## TRY IT
Decide whether each of these statements agrees with the text on Gagaku below, answering yes or no and quoting the deciding words exactly: (a) The number of people learning Gagaku music and Bugaku dance has fallen in the past couple of decades. (b) Traditional musicology is mainly concerned with organology and music theory. (c) New scholarship has moved toward cultural and intellectual history.

## PAGE TEXT
━━━━━━━━━━

Gagaku Culture Critical Intervention Lab
Gagaku (the ceremonial music of the imperial court and the main temples and shrines of Japan) has long being ignored in scholarship on the cultural and intellectual history of Japan. Its archaic nature, together with its association with the imperial court, have contributed to the modern creation of an image of Gagaku as something minor and unrelated to the Japanese people at large and their historical and intellectual developments. However, in the past couple of decades, the number of people (in Japan and abroad) learning Gagaku music and Bugaku dance has grown significantly. Importantly, new scholarship has moved away from traditional musicology (mainly concerned with organology and music theory) toward cultural and intellectual history.

━━━━━━━━━━

## DATA
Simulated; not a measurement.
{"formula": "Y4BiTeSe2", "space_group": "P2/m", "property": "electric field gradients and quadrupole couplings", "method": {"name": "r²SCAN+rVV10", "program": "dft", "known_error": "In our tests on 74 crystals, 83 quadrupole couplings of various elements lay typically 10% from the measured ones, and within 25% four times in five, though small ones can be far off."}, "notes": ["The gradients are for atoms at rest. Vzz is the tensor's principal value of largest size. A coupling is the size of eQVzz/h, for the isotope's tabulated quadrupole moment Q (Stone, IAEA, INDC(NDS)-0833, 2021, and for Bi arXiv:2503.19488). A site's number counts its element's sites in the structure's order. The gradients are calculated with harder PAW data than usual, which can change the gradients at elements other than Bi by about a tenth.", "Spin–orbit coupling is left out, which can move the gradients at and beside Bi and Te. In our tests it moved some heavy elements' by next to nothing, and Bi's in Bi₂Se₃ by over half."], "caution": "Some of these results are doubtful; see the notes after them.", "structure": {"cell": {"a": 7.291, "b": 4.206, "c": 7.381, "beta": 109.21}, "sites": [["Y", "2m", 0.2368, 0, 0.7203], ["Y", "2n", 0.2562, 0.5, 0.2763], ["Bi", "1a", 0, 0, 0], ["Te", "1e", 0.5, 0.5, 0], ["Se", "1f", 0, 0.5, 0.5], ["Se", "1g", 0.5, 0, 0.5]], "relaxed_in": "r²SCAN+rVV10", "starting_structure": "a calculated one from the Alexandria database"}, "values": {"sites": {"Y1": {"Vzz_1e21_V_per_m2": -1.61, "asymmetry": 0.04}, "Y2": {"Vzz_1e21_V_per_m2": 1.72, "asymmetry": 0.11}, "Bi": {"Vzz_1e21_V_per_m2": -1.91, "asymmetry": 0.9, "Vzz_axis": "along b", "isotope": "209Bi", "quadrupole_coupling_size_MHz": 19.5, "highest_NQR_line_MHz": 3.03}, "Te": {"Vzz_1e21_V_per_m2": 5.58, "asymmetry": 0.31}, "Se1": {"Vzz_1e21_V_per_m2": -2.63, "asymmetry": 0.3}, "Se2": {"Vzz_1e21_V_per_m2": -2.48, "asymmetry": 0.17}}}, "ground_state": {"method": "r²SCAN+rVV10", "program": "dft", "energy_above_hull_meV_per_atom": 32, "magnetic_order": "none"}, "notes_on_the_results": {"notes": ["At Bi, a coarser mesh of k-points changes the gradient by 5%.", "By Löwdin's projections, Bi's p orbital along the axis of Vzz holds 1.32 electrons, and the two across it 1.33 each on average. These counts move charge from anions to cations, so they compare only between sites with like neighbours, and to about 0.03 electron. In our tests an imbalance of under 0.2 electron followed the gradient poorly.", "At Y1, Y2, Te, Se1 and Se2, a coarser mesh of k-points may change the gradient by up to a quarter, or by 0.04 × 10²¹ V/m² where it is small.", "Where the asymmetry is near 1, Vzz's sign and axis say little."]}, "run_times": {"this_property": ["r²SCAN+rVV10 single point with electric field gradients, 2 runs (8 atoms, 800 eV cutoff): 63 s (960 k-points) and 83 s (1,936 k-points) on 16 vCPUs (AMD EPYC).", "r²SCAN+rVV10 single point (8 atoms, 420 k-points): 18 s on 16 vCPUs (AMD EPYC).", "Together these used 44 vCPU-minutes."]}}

━━━━━━━━━━

## ANSWER SECTION
(a) No: "in the past couple of decades, the number of people (in Japan and abroad) learning Gagaku music and Bugaku dance has grown significantly".
(b) Yes: "traditional musicology (mainly concerned with organology and music theory)".
(c) Yes: "new scholarship has moved away from traditional musicology (mainly concerned with organology and music theory) toward cultural and intellectual history".